Exercise prompt: For each statement, answer yes or no as to whether it agrees with the issue on dataset descriptions below, and quote the exact words that decide it: (a) The additional download puts a strain on the server. (b) The automl benchmark downloads qualities for several purposes besides getting the dataset dimensions. (c) The issue is shown with five comments.

Excerpt to read:
※ ※ ※

OpenML icon indicating copy to clipboard operation
OpenML copied to clipboard

Proposal to include `numberOfInstances` and `numberOfFeatures` qualities in the dataset description

Open PGijsbers opened this issue 3 years ago • 3 comments

The dataset description.xml contains some of the most useful meta-data of the dataset. I think the number of instances/rows and the number of features should be added here. Those features generally tend to be of the most interest (e.g. making a natural inclusion in openml-python's dataset representation), but requires an additional download which incurs user wait time and strains the server. There's already a precedent for including including features that directly reference the data (e.g. default_target_attribute, ignore_attribute and row_id_attribute), at the same time I realize we want to be careful about slowly creating one monolithic file. The specific use case that lead me to consider this is that the automl benchmark downloads qualities only to obtain the dataset dimensions. What do you think?

※ ※ ※

Data for analysis:

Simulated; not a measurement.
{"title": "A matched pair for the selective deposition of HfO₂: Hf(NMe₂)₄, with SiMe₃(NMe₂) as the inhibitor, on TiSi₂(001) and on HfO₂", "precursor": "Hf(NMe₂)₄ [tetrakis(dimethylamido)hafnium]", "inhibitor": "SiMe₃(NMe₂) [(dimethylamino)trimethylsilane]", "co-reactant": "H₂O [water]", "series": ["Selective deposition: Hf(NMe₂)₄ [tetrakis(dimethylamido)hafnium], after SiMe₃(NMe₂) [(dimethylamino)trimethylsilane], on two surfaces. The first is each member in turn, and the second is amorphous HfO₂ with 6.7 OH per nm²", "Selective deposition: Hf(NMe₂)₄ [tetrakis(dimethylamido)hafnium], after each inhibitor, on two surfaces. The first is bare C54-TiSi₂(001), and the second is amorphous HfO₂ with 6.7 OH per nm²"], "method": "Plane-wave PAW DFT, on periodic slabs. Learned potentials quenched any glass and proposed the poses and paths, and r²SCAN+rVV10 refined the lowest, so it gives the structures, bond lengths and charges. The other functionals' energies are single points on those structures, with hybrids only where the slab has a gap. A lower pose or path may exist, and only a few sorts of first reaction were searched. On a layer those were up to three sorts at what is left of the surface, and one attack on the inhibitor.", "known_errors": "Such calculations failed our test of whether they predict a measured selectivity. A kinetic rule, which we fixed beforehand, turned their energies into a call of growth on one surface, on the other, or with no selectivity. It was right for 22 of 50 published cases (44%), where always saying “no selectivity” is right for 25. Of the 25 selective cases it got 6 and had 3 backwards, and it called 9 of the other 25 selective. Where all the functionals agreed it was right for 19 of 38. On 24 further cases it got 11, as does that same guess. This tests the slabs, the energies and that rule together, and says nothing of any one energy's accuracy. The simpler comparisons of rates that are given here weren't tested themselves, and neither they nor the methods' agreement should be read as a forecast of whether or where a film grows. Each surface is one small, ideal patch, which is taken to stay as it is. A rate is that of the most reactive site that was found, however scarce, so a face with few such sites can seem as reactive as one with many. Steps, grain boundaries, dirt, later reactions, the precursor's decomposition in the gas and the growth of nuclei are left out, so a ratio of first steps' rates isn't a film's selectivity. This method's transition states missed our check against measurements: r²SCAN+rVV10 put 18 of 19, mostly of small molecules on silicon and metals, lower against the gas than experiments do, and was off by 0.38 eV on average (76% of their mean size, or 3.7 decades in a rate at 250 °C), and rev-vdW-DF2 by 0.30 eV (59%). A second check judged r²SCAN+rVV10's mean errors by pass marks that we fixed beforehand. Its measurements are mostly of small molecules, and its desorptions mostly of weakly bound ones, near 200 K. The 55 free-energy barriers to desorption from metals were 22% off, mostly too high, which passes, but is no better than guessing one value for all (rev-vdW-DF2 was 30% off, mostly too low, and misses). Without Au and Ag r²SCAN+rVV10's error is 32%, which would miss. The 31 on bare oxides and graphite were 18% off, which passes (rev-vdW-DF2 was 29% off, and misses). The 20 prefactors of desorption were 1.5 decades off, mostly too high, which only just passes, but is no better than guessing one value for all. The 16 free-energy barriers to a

※ ※ ※

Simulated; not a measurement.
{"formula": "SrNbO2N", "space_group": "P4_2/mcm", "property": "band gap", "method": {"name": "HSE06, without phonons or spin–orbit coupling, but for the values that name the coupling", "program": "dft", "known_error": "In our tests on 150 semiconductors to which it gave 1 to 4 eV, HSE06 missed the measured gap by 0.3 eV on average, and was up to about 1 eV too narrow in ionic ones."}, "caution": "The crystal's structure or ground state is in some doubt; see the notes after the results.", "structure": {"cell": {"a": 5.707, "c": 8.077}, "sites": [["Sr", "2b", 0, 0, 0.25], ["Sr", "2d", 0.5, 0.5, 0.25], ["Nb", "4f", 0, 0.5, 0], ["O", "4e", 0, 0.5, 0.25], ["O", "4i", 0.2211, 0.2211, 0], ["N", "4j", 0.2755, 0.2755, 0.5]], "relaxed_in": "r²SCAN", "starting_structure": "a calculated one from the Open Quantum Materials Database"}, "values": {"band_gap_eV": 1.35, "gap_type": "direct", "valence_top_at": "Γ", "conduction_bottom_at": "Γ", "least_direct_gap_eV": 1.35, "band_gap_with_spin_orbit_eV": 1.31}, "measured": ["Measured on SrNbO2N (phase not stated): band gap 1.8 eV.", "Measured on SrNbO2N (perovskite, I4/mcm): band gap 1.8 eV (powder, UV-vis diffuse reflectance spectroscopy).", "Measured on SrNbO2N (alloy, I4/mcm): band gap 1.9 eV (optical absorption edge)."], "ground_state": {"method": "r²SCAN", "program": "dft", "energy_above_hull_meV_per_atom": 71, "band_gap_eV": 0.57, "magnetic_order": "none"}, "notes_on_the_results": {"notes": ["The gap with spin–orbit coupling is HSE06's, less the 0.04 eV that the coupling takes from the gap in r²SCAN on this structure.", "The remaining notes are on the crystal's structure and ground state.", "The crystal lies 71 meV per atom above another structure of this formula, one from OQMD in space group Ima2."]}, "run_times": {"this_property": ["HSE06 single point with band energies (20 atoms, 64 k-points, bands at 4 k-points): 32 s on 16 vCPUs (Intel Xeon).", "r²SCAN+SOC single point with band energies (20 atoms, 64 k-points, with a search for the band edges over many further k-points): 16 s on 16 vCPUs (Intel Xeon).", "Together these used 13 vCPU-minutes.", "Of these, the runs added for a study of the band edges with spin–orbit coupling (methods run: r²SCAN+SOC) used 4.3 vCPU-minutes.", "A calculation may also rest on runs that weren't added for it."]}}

※ ※ ※

The answer:
(a) Yes: "requires an additional download which incurs user wait time and strains the server".
(b) No: "the automl benchmark downloads qualities only to obtain the dataset dimensions".
(c) No: "3 comments".